At the Second Special Meeting on Irregular Migration in the region in Bangkok today, Ambassador Swing pledged IOM’s continued support to the five affected countries – Bangladesh, Indonesia, Malaysia, Myanmar and Thailand – but cautioned that migrant-friendly policies were essential.
Migration is inevitable, necessary, and – if well managed – highly desirable, he stressed. Measures such as short-term visas, temporary refuge, protection strategies, seasonal work visas and more should be in place to underpin the top priorities of humane reception and lifesaving measures for vulnerable migrants.
“Bad policies are unintentionally subsidizing the smugglers,” he told an audience of diplomats, government representatives and international organizations. “We need to reduce the drivers of desperation, because it is scandalous that we are losing 5,000 migrants globally every year.

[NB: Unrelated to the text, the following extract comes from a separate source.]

0.4975], ["C", 0.3333, 0.5, 0.4975], ["C", 0.5, 0.8333, 0.4975], ["C", 0.5, 0.3333, 0.4975], ["C", 0.6667, 0.6667, 0.4975], ["C", 0.8333, 0.0, 0.4975], ["C", 0.6667, 0.1667, 0.4975], ["C", 0.8333, 0.5, 0.4975], ["C", 0.0, 0.8333, 0.4975], ["C", 0.0, 0.3333, 0.4975], ["Si", 0.1667, 0.6667, 0.4543], ["Si", 0.3333, 0.0, 0.4543], ["Si", 0.1667, 0.1667, 0.4543], ["Si", 0.3333, 0.5, 0.4543], ["Si", 0.5, 0.8333, 0.4543], ["Si", 0.5, 0.3333, 0.4543], ["Si", 0.6667, 0.6667, 0.4543], ["Si", 0.8333, 0.0, 0.4543], ["Si", 0.6667, 0.1667, 0.4543], ["Si", 0.8333, 0.5, 0.4543], ["Si", 0.0, 0.8333, 0.4543], ["Si", 0.0, 0.3333, 0.4543], ["C", 1.0, 0.5, 0.44], ["C", 0.1667, 0.8333, 0.44], ["C", 0.0, 0.0, 0.44], ["C", 0.1667, 0.3333, 0.44], ["C", 0.3333, 0.6667, 0.44], ["C", 0.3333, 0.1667, 0.44], ["C", 0.5, 0.5, 0.44], ["C", 0.6667, 0.8333, 0.44], ["C", 0.5, 1.0, 0.44], ["C", 0.6667, 0.3333, 0.44], ["C", 0.8333, 0.6667, 0.44], ["C", 0.8333, 0.1667, 0.44], ["Si", 1.0, 0.5, 0.3967], ["Si", 0.1667, 0.8333, 0.3967], ["Si", 0.0, 0.0, 0.3967], ["Si", 0.1667, 0.3333, 0.3967], ["Si", 0.3333, 0.6667, 0.3967], ["Si", 0.3333, 0.1667, 0.3967], ["Si", 0.5, 0.5, 0.3967], ["Si", 0.6667, 0.8333, 0.3967], ["Si", 0.5, 1.0, 0.3967], ["Si", 0.6667, 0.3333, 0.3967], ["Si", 0.8333, 0.6667, 0.3967], ["Si", 0.8333, 0.1667, 0.3967], ["C", 0.1667, 0.6667, 0.3822], ["C", 0.3333, 0.0, 0.3822], ["C", 0.1667, 0.1667, 0.3822], ["C", 0.3333, 0.5, 0.3822], ["C", 0.5, 0.8333, 0.3822], ["C", 0.5, 0.3333, 0.3822], ["C", 0.6667, 0.6667, 0.3822], ["C", 0.8333, 0.0, 0.3822], ["C", 0.6667, 0.1667, 0.3822], ["C", 0.8333, 0.5, 0.3822], ["C", 0.0, 0.8333, 0.3822], ["C", 0.0, 0.3333, 0.3822], ["H", 0.1667, 0.6667, 0.3577], ["H", 0.3333, 0.0, 0.3577], ["H", 0.1667, 0.1667, 0.3577], ["H", 0.3333, 0.5, 0.3577], ["H", 0.5, 0.8333, 0.3577], ["H", 0.5, 0.3333, 0.3577], ["H", 0.6667, 0.6667, 0.3577], ["H", 0.8333, 0.0, 0.3577], ["H", 0.6667, 0.1667, 0.3577], ["H", 0.8333, 0.5, 0.3577], ["H", 0.0, 0.8333, 0.3577], ["H", 0.0, 0.3333, 0.3577], ["Si", 0.0024, 0.502, 0.9994], ["Si", 0.1717, 0.8334, 0.9984], ["Si", 0.0032, 0.0047, 0.9985], ["Si", 0.1709, 0.3342, 0.9996], ["Si", 0.3335, 0.6651, 0.0006], ["Si", 0.3308, 0.1637, 0.9993], ["Si", 0.5021, 0.5044, 0.0016], ["Si", 0.6668, 0.8332, 0.9999], ["Si", 0.5008, 0.0042, 0.9989], ["Si", 0.6682, 0.3338, 0.9998], ["Si", 0.8318, 0.6673, 0.9987], ["Si", 0.8301, 0.1658, 0.9991], ["C", 0.1677, 0.6675, 0.0144], ["C", 0.3334, 0.9996, 0.0141], ["C", 0.1679, 0.1676, 0.0146], ["C", 0.3339, 0.5004, 0.0154], ["C", 0.5003, 0.8355, 0.0133], ["C", 0.4994, 0.3331, 0.0132], ["C", 0.6692, 0.669, 0.0153], ["C", 0.8343, 0.0007, 0.0133],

It doesn’t have to be like this.”
Ambassador Swing welcomed regional moves that had been made to manage migration since last May’s crisis but noted that the numbers were relatively small: at the height of the crisis some 8,000 people were stranded at sea in a region with an overall population of 350 million.

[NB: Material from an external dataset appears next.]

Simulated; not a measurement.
{"stack_from_the_bottom_up": "Ru(0001) | about 10 Å of melt-quenched W5Si3 | Ru(0001)", "subject": "The electrical resistance and the adhesion of a thin melt-quenched film between two conductors, as at the floor of a via in a chip's wiring.", "series": ["Conductors on both sides of about 10 Å of melt-quenched W5Si3 (what changes is the conductor)", "Liners between two crystals of Ru(0001) (what changes is the liner, which is one sheet, a film of about 1 nm, or a few such films)"], "method": {"structure": "Plane-wave PAW r²SCAN in our DFT code, at 0 K, with a smooth cutoff centred on 450 eV and no spin–orbit coupling. The slab has 168 atoms and 76 Å², with vacuum beyond it and a dipole correction. Its crystals share one plane lattice, at which each bulk was relaxed along the normal. Each lead's outer planes keep that bulk's spacing, and the upper ones move as one block. The rest was relaxed with 12 k-points in the plane and 0.2 eV of Gaussian smearing, without spin.", "search": "The film's atoms were placed at random and heated to 4250 K between frozen leads, at a chosen density, on the learned potential PET-MAD-XS. It was cooled at once or within up to 7 ps (with every mass set to 40 u), and then briefly warmed to 700 K with the leads and its thickness free. Of 45 such quenches, PET-MAD picked the lowest that kept both leads whole and were nowhere much ordered, or else the least ordered. r²SCAN relaxed 3, which can order one further, and its lowest is given. So they're small samples of a very fast quench, chosen against order, and neither the film's lowest form nor a deposited film.", "resistance": "Landauer transmission at zero bias between two semi-infinite perfect crystals, from plane-wave PAW DFT in our DFT code, in r²SCAN, PBEsol and LAK (the meta-GGA of Lebeda, Aschebrock and Kümmel), all on one structure. The junction's potential comes from a slab of 300 atoms, with about 15 Å or more of each crystal, k-points that span 38 Å or more, a Gaussian smearing of 0.1 eV and no search for lower electronic states. Each crystal's potential comes from a bulk run of its own. The plane waves fade out smoothly around 450 eV in r²SCAN, 360 eV in PBEsol and 570 eV in LAK. The conductance per area, G, is averaged over the electrons' energies at 300 K, with the atoms at rest, and is summed over 74 inequivalent k-points in r²SCAN, on a fixed mesh of 12×12. With G₁ and G₂ the perfect crystals' ballistic conductances, the specific resistance is 1/G − (1/G₁ + 1/G₂)/2, a formula that takes the arriving electrons' directions to be randomised. 1 fΩ m² is 10⁻¹⁵ Ω m².", "adhesion": "The stack is parted at the weakest rigid cut that was found, which may run through the film, along one of its faces or just inside a lead. The rigid work of separation leaves each half's atoms as they were. The potentials ranked 67 partings, and r²SCAN their best 3. The relaxed work is the same cut's, and is lowered by any energy that the quenched film frees by rearranging, so that cut or another may relax to much less. The whole film is also parted rigidly from each lead, which strips off any of its light atoms that have bonded to that lead, and can leave one with no neighbour. Each half keeps the stack's plane lattice, and for the relaxed work was shaken and relaxed by r²SCAN, with no search for reconstructions. The energies are single points with 24 k-points and 0.15 eV of smearing, extrapolated to none, each with a search for lower electronic states, which tries other magnetic orders in r²SCAN only. PBEsol and RPBE use r²SCAN's structures, scaled evenly to their own mean volume of the two leads."}, "checks_and_errors": {"resistance": "This method missed its lab check. On sharp joins of 27 pairs of elemental metals, the main method differed from the resistances measured in cold, mostly sputtered multilayers by a factor of 1.8 on average, with 16 too high, and several off by over threefold. A magnet counted by a quarter of the sum of its two spins' resistances. Without the 4 pairs that mix most in those samples the mean factor was 1.6. Where two pairs' measurements differ by over 75%, it ordered them rightly 83% of the time. Through a layer of h-BN it was many orders of magnitude under the one measurement, whose transferred sheet may not have been in clean contact. We found no usable measurement for a conducting liner, a residue or a compound's join. As a second code, SIESTA with TBtrans repeated 43 of our smaller junctions in PBEsol, on the same structures and by the same formula. Of those, 26 had a liner or residue, and 36 were drawn at random. It hadn't finished 13 more. Our DFT code's whole resistance differed from SIESTA's by a median 1.9%, and by at most 12%.", "adhesion": "Works of adhesion missed our lab check, on 12 similar pairs, nearly all with Cu. Clean cells at 0 K differed from the measurements, most of which were made hot, by 99% of their size on average (10 too high).", "our_tests_of_these_stacks": "In 12 stacks without a quenched film, longer leads with refined k-points moved the resistance by under 4%, but by 9% through graphene, and in eight denser k-points moved the work by under 1%. In 27 stacks without CoSi, slabs with more k-points and Fermi–Dirac occupations at 300 K changed the resistance by a median 0.5%, and by at most 7% (in Cu | NiSi2). With CoSi leads the occupations changed it by up to 34%, so stacks with that semimetal have those. The other samples show how much the arrangement matters. The relaxed work is the less sure of the two: in 18 such films, a search among relaxed cuts, which favours those that let the film rearrange, gave from 0 to nearly 100% less (a median 37%). No wider repeat or slower quench was tried.", "limits": "Each sample is one small periodic patch, whose atoms are at rest. Semilocal functionals can make an oxide or a nitride conduct too well."}, "layers_in_r²SCAN": {"lower Ru": {"crystal": "hcp", "surface_cells": 12, "principal_strains_in_the_plane_percent": [0.0, 0.0], "strain_along_the_normal_percent": 0.0}, "W5Si3": {"atoms": {"W": 30, "Si": 18}, "atoms_per_nm2": 63.2, "range_of_their_heights_A": 8.05}, "upper Ru": {"crystal": "hcp", "surface_cells": 12, "principal_strains_in_the_plane_percent": [0.0, 0.0], "strain_along_the_normal_percent": 0.0, "least_angle_between_its_closest_rows_and_those_of_the_crystal_below_deg": 0}}, "resistance": {"by_method": {"r²SCAN": {"specific_resistance_fOhm_m2": 2.54, "conductance_per_fOhm_m2": 0.3197, "perfect_crystal's_ballistic_conductance_per_fOhm_m2": 1.69, "percent_of_channels_reflected": 81.1, "change_in_the_resistance_on_every_other_k_point_percent": -2.6}, "PBEsol": {"specific_resistance_fOhm_m2": 2.42, "conductance_per_fOhm_m2": 0.3316, "perfect_crystal's_ballistic_conductance_per_fOhm_m2": 1.68, "percent_of_channels_reflected": 80.3, "change_in_the_resistance_on_every_other_k_point_percent": -2.2}, "LAK": {"specific_resistance_fOhm_m2": 2.65, "conductance_per_fOhm_m2": 0.3085, "perfect_crystal's_ballistic_conductance_per_fOhm_m2": 1.7, "percent_of_channels_reflected": 81.8, "change_in_the_resistance_on_every_other_k_point_percent": -2.9}}, "range_across_methods_as_percent_of_their_mean": 9.1, "what_it_adds_to_a_via_of_10_by_10_nm_in_r²SCAN_ohm": 25.4}, "adhesion": {"the weakest cut": {"rigid_work_of_separation_J_m2": {"r²SCAN": 4.91, "PBEsol": 5.13, "RPBE": 4.3}, "relaxed_work_of_separation_J_m2": {"r²SCAN": 3.85, "PBEsol": 4.13, "RPBE": 3.35}, "where": "The cut leaves 7 W + 5 Si of the film below it and 23 W + 13 Si above.", "work_functions_of_the_relaxed_faces_in_r²SCAN_eV": {"lower half": 4.43, "upper half": 4.78}}, "lower Ru | W5Si3": {"rigid_work_of_parting_the_whole_film_from_that_lead_J_m2": {"r²SCAN": 5.25, "PBEsol": 5.54, "RPBE": 4.53}}, "W5Si3 | upper Ru": {"rigid_work_of_parting_the_whole_film_from_that_lead_J_m2": {"r²SCAN": 5.17, "PBEsol": 5.46, "RPBE": 4.45}}}, "other_samples": [{"r²SCAN_energy_over_the_given_form_J_m2": 0.084, "r²SCAN_specific_resistance_fOhm_m2": 2.94, "r²SCAN_rigid_work_of_separation_J_m2": 5.04, "r²SCAN_relaxed_work_of_separation_J_m2": 4.7, "notes": ["At least part of the film has crystallised.", "The cut parts the whole film cleanly from the lower lead.", "As the halves relaxed, none of the film's 48 atoms moved by over 0.5 Å, and the furthest went 0.2 Å."]}, {"r²SCAN_energy_over_the_given_form_J_m2": 0.134, "r²SCAN_specific_resistance_fOhm_m2": 2.41, "r²SCAN_rigid_work_of_separation_J_m2": 4.6, "r²SCAN_relaxed_work_of_separation_J_m2": 3.28, "notes": ["The film is partly ordered.", "The cut leaves 23 W + 13 Si of the film below it and 7 W + 5 Si above.", "As the halves relaxed, 3 of the film's 48 atoms moved by over 0.5 Å, and the furthest went 0.8 Å."]}], "with_copper_for_comparison": {"Cu(111) | about 10 Å of melt-quenched W5Si3 | Cu(111)": {"specific_resistance_fOhm_m2": {"r²SCAN": 2.49, "PBEsol": 2.44, "LAK": 2.54}, "rigid_work_of_separation_J_m2": {"r²SCAN": 2.95, "PBEsol": 3.19, "RPBE": 2.32}, "notes": ["The cut parts the whole film cleanly from the lower lead."]}}, "bonds_and_charges_in_r²SCAN": {"W5Si3": {"its_atoms": {"Si": {"atoms": 18, "mean_bader_charge_e": -0.06}, "W": {"atoms": 30, "mean_bader_charge_e": 0.22}}, "their_neighbours": {"Si-Si": {"shortest_A": 2.37, "within_2.66_A": {"for_each_atom": 0.8, "mean_A": 2.55}}, "Si-Ru": {"shortest_A": 2.33, "within_3.07_A": {"for_each_atom": 1.8, "mean_A": 2.47}}, "Si-W": {"shortest_A": 2.44, "within_3.07_A": {"for_each_atom": 5.5, "mean_A": 2.65}}, "W-Si": {"shortest_A": 2.44, "within_3.07_A": {"for_each_atom": 3.3, "mean_A": 2.65}}, "W-Ru": {"shortest_A": 2.6, "within_3.48_A": {"for_each_atom": 1.3, "mean_A": 2.82}}, "W-W": {"shortest_A": 2.54, "within_3.48_A": {"for_each_atom": 8.1, "mean_A": 2.91}}}, "the_leads'_atoms_that_it_touches_beyond_that_range": {"Ru": {"atoms": 24, "mean_bader_charge_e": -0.24}}}, "the leads' deeper relaxed planes": {"lower Ru": {"Ru": {"atoms": 24, "mean_bader_charge_e": 0.0}}, "upper Ru": {"Ru": {"atoms": 24, "mean_bader_charge_e": 0.01}}}, "net_bader_charge_e_per_nm2": {"lower Ru": -3.5, "W5Si3": 7.4, "upper Ru": -3.9}}, "notes": ["The film is disordered, apart from any layering: in its most ordered slice of 16 heavy atoms, the strongest Bragg peak off the normal has 0.83 of a lattice's amplitude, against 0.70 for random places.", "As the halves relaxed, 8 of the film's 48 atoms moved by over 0.5 Å, and the furthest went 0.9 Å."], "structure": {"about": "The relaxed slab. Its first 24 atoms and its next 24 are perfect crystal, which the lower and the upper lead continue.", "cell_A": [[9.3677, 0.0, 0.0], [-4.6838, 8.1127, 0.0], [0.0, 0.0, 42.0]], "atoms_A": [["Ru", 0.0, 0.0, 8.631], ["Ru", 0.0, 2.704, 8.631], ["Ru", 0.0, 5.408, 8.631], ["Ru", 4.684, 0.0, 8.631], ["Ru", 4.684, 2.704, 8.631], ["Ru", 4.684, 5.408, 8.631], ["Ru", -2.342, 6.761, 8.631], ["Ru", 2.342, 1.352, 8.631], ["Ru", 2.342, 4.056, 8.631], ["Ru", 2.342, 6.761, 8.631], ["Ru", 7.026, 1.352, 8.631], ["Ru", -2.342, 4.056, 8.631], ["Ru", -3.903, 6.761, 6.5], ["Ru", 0.781, 1.352, 6.5], ["Ru", 0.781, 4.056, 6.5], ["Ru", 0.781, 6.761, 6.5], ["Ru", 5.464, 1.352, 6.5], ["Ru", 5.464, 4.056, 6.5], ["Ru", -1.561, 5.408, 6.5], ["Ru", 3.123, 0.0, 6.5], ["Ru", 3.123, 2.704, 6.5], ["Ru", 3.123, 5.408, 6.5], ["Ru", 7.806, 0.0, 6.5], ["Ru", -1.561, 2.704, 6.5], ["Ru", 5.11, 5.508, 32.875], ["Ru", 5.11, 2.804, 32.875], ["Ru", 5.11, 0.099, 32.875], ["Ru", 0.426, 5.508, 32.875], ["Ru", 0.426, 2.804, 32.875], ["Ru", 0.426, 0.099, 32.875], ["Ru", 2.768, 6.86, 32.875], ["Ru", 2.768, 4.156, 32.875], ["Ru", 2.768, 1.451, 32.875], ["Ru", -1.915, 6.86, 32.875], ["Ru", -1.915, 4.156, 32.875], ["Ru", 7.452, 1.451, 32.875], ["Ru", 5.891, 4.156, 35.006], ["Ru", 5.891, 1.451, 35.006], ["Ru", 1.207, 6.86, 35.006], ["Ru", 1.207, 4.156, 35.006], ["Ru", 1.207, 1.451, 35.006], ["Ru", -3.477, 6.86, 35.006], ["Ru", 3.549, 5.508, 35.006], ["Ru", 3.549, 2.804, 35.006], ["Ru", 3.549,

Noting the global migration and refugee crisis, DG Swing noted that countries like Lebanon, Ethiopia, Kenya and Sudan each host hundreds of thousands of refugees. “We have to remember that IOM was founded to bring millions of refugees in Europe at the end of the Second World War to safer shores. We must not develop refugee amnesia.”

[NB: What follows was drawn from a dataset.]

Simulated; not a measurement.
{"formula": "Ag3VS4", "space_group": "Pmn2_1", "property": "infrared spectrum", "method": {"name": "r²SCAN, from the harmonic vibrations at Γ and the Born charges", "program": "dft", "known_error": "In our tests of r²SCAN on 200 measured infrared and Raman lines of 41 crystals, half of the frequencies were within 1.6% and nine in ten within 7%, soft ones worst, but no intensity was compared with a measurement."}, "notes": ["By symmetry, the optical modes are 10A2, seen in Raman spectra alone; and 13A1 + 9B1 + 13B2, seen in both Raman and infrared spectra.", "Only a few kinds of bond are examined in naming a mode's motion, so it may also stretch others.", "The lines are at their harmonic, transverse frequencies. Stability away from Γ wasn't calculated. Intensities are areas, averaged over directions and for a mole of the formula as it's written. A relative one has the largest as 100, and is null where symmetry forbids the line. Brackets give the direction of the field that is absorbed. Only the main shares of the kinetic energy are given.", "The remaining notes are on the crystal's structure and ground state.", "r²SCAN puts Cu's and Ag's filled d levels too high, so such a compound's gap is typically 0.6 to 1.1 eV too narrow, and can close."], "caution": "Some of these results are doubtful; see the notes after them.", "structure": {"cell": {"a": 7.736, "b": 6.824, "c": 6.692}, "sites": [["Ag", "2a", 0, 0.1507, 0], ["Ag", "4b", 0.2487, 0.3221, 0.4933], ["V", "2a", 0, 0.8218, 0.5137], ["S", "2a", 0, 0.1193, 0.626], ["S", "2a", 0, 0.8242, 0.1921], ["S", "4b", 0.2309, 0.6716, 0.6204]], "relaxed_in": "r²SCAN", "starting_structure": "a calculated one from the Alexandria database"}, "values": {"infrared_active_lines": 35, "strongest_line_cm-1": 453, "its_intensity_km_per_mol": 1113, "total_intensity_km_per_mol": 3199, "highest_polar_longitudinal_frequency_cm-1": 485, "lines": [{"frequency_cm-1": 23, "symmetry": "A2", "relative_intensity": null, "raman_active": true, "kinetic_energy": "Ag 86%"}, {"frequency_cm-1": 27, "symmetry": "B1 (∥ a)", "relative_intensity": 0, "raman_active": true, "kinetic_energy": "Ag 87%"}, {"frequency_cm-1": 30, "symmetry": "A2", "relative_intensity": null, "raman_active": true, "kinetic_energy": "Ag 80%, S 17%"}, {"frequency_cm-1": 34, "symmetry": "A1 (∥ c)", "relative_intensity": 0, "raman_active": true, "kinetic_energy": "Ag 86%"}, {"frequency_cm-1": 41, "symmetry": "B2 (∥ b)", "relative_intensity": 0, "raman_active": true, "kinetic_energy": "Ag 88%"}, {"frequency_cm-1": 48, "symmetry": "A1 (∥ c)", "relative_intensity": 0, "raman_active": true, "kinetic_energy": "Ag 86%"}, {"frequency_cm-1": 51, "symmetry": "A2", "relative_intensity": null, "raman_active": true, "kinetic_energy": "Ag 90%"}, {"frequency_cm-1": 55, "symmetry": "B1 (∥ a)", "relative_intensity": 0, "raman_active": true, "kinetic_energy": "Ag 89%"}, {"frequency_cm-1": 57, "symmetry": "B2 (∥ b)", "relative_intensity": 0, "raman_active": true, "kinetic_energy": "Ag 76%"}, {"frequency_cm-1": 57, "symmetry": "A1 (∥ c)", "relative_intensity": 0, "raman_active": true, "kinetic_energy": "Ag 88%"}, {"frequency_cm-1": 65, "symmetry": "B2 (∥ b)", "relative_intensity": 0, "raman_active": true, "kinetic_energy": "Ag 88%"}, {"frequency_cm-1": 71, "symmetry": "A2", "relative_intensity": null, "raman_active": true, "kinetic_energy": "Ag 88%"}, {"frequency_cm-1": 75, "symmetry": "B1 (∥ a)", "relative_intensity": 1, "raman_active": true, "kinetic_energy": "Ag 80%"}, {"frequency_cm-1": 78, "symmetry": "A1 (∥ c)", "relative_intensity": 0, "raman_active": true, "kinetic_energy": "Ag 81%"}, {"frequency_cm-1": 87, "symmetry": "B2 (∥ b)", "relative_intensity": 0, "raman_active": true, "kinetic_energy": "Ag 96%"}, {"frequency_cm-1": 118, "symmetry": "B1 (∥ a)", "relative_intensity": 7, "raman_active": true, "kinetic_energy": "Ag 48%, S 31%, V 21%"}, {"frequency_cm-1": 119, "symmetry": "B2 (∥ b)", "relative_intensity": 7, "raman_active": true, "kinetic_energy": "S 37%, Ag 36%, V 27%"}, {"frequency_cm-1": 134, "symmetry": "A1 (∥ c)", "relative_intensity": 5, "raman_active": true, "kinetic_energy": "S 35%, Ag 33%, V 31%"}, {"frequency_cm-1": 135, "symmetry": "A2", "relative_intensity": null, "raman_active": true, "kinetic_energy": "S 44%, V 41%, Ag 15%", "motion": "shifts VS₄ groups"}, {"frequency_cm-1": 143, "symmetry": "A1 (∥ c)", "relative_intensity": 1, "raman_active": true, "kinetic_energy": "S 36%, V 34%, Ag 30%"}, {"frequency_cm-1": 152, "symmetry": "B2 (∥ b)", "relative_intensity": 0, "raman_active": true, "kinetic_energy": "V 38%, S 37%, Ag 26%"}, {"frequency_cm-1": 183, "symmetry": "A2", "relative_intensity": null, "raman_active": true, "kinetic_energy": "S 87%", "motion": "turns VS₄ groups"}, {"frequency_cm-1": 183, "symmetry": "A1 (∥ c)", "relative_intensity": 0, "raman_active": true, "kinetic_energy": "S 90%", "motion": "turns VS₄ groups"}, {"frequency_cm-1": 197, "symmetry": "B2 (∥ b)", "relative_intensity": 0, "raman_active": true, "kinetic_energy": "S 87%", "motion": "turns VS₄ groups"}, {"frequency_cm-1": 201, "symmetry": "A2", "relative_intensity": null, "raman_active": true, "kinetic_energy": "S 92%", "motion": "turns VS₄ groups"}, {"frequency_cm-1": 201, "symmetry": "B1 (∥ a)", "relative_intensity": 0, "raman_active": true, "kinetic_energy": "S 87%", "motion": "turns VS₄ groups"}, {"frequency_cm-1": 212, "symmetry": "B1 (∥ a)", "relative_intensity": 0, "raman_active": true, "kinetic_energy": "S 93%", "motion": "turns VS₄ groups"}, {"frequency_cm-1": 218, "symmetry": "B1 (∥ a)", "relative_intensity": 0, "raman_active": true, "kinetic_energy": "S 92%", "motion": "stretches Ag–S"}, {"frequency_cm-1": 224, "symmetry": "B2 (∥ b)", "relative_intensity": 0, "raman_active": true, "kinetic_energy": "S 87%", "motion": "bends VS₄ groups"}, {"frequency_cm-1": 229, "symmetry": "A1 (∥ c)", "relative_intensity": 0, "raman_active": true, "kinetic_energy": "S 91%", "motion": "bends VS₄ groups"}, {"frequency_cm-1": 235, "symmetry": "A2", "relative_intensity": null, "raman_active": true, "kinetic_energy": "S 87%", "motion": "bends VS₄ groups"}, {"frequency_cm-1": 238, "symmetry": "A2", "relative_intensity": null, "raman_active": true, "kinetic_energy": "S 90%", "motion": "bends VS₄ groups"}, {"frequency_cm-1": 239, "symmetry": "B2 (∥ b)", "relative_intensity": 0, "raman_active": true, "kinetic_energy": "S 91%", "motion": "bends VS₄ groups"}, {"frequency_cm-1": 241, "symmetry": "A1 (∥ c)", "relative_intensity": 0, "raman_active": true, "kinetic_energy": "S 93%", "motion": "bends VS₄ groups"}, {"frequency_cm-1": 244, "symmetry": "A1 (∥ c)", "relative_intensity": 0, "raman_active": true, "kinetic_energy": "S 88%", "motion": "bends VS₄ groups"}, {"frequency_cm-1": 251, "symmetry": "B1 (∥ a)", "relative_intensity": 0, "raman_active": true, "kinetic_energy": "S 90%", "motion": "bends VS₄ groups"}, {"frequency_cm-1": 254, "symmetry": "B2 (∥ b)", "relative_intensity": 0, "raman_active": true, "kinetic_energy": "S 96%", "motion": "bends VS₄ groups"}, {"frequency_cm-1": 393, "symmetry": "B2 (∥ b)", "relative_intensity": 0, "raman_active": true, "kinetic_energy": "S 99%", "motion": "stretches V–S symmetrically"}, {"frequency_cm-1": 400, "symmetry": "A1 (∥ c)", "relative_intensity": 0, "raman_active": true, "kinetic_energy": "S 99%", "motion": "stretches V–S symmetrically"}, {"frequency_cm-1": 432, "symmetry": "B1 (∥ a)", "relative_intensity": 96, "raman_active": true, "kinetic_energy": "V 51%, S 49%", "motion": "stretches V–S antisymmetrically"}, {"frequency_cm-1": 445, "symmetry": "A1 (∥ c)", "relative_intensity": 0, "raman_active": true, "kinetic_energy": "S 50%, V 50%", "motion": "stretches V–S antisymmetrically"}, {"frequency_cm-1": 446, "symmetry": "A2", "relative_intensity": null, "raman_active": true, "kinetic_energy": "S 51%, V 49%", "motion": "stretches V–S antisymmetrically"}, {"frequency_cm-1": 453, "symmetry": "A1 (∥ c)", "relative_intensity": 100, "raman_active": true, "kinetic_energy": "S 50%, V 50%", "motion": "stretches V–S antisymmetrically"}, {"frequency_cm-1": 457, "symmetry": "B2 (∥ b)", "relative_intensity": 65, "raman_active": true, "kinetic_energy": "S 52%, V 48%", "motion": "stretches V–S antisymmetrically"}, {"frequency_cm-1": 473, "symmetry": "B2 (∥ b)", "relative_intensity": 2, "raman_active": true, "kinetic_energy": "S 51%, V 49%", "motion": "stretches V–S antisymmetrically"}]}, "ground_state": {"method": "r²SCAN", "program": "dft", "energy_above_hull_meV_per_atom": 0, "magnetic_order": "none"}, "notes_on_the_results": {"notes": ["The second strongest line, at 432 cm⁻¹, is 96% as strong as the strongest, so a small error could make them change places.", "The Born charges, as means over directions and each element's atoms, are 1.01 for Ag, 3.95 for V and −1.74 for S. A line's dipole needn't follow from the mean Born charges, since their principal values run from 0.72 to 1.27 for Ag and from −4.50 to −0.32 for S."]}, "run_times": {"this_property": ["r²SCAN DFPT Γ-point phonons, permittivity and Born charges with their ground state (16 atoms, 72 k-points, further k-points of its own for the field's response): 3.0 min on 16 vCPUs (Intel Xeon)."]}}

Moving forward, governments in the region must improve access to vulnerable populations, he stressed. “If you give us full access we can often help you to understand the needs.”
Earlier, Thai Foreign Minister Don Pramudwinai quoted Ambassador Swing’s memorable remark at the first Special Meeting in May 2015: “Migration is not a problem to be solved, but a phenomenon to be managed.”
Other speakers at the conference included UNHCR, the UN Office on Drugs and Crime, the European Union, the ASEAN Secretariat, and the Indonesian, Australian, Thai, Malaysian, Myanmar and Bangladeshi governments. Responding to a request from the organizers, IOM gave a brief presentation on the role of information campaigns in ensuring safe migration, tacking smuggling, and reducing irregular migrant flows.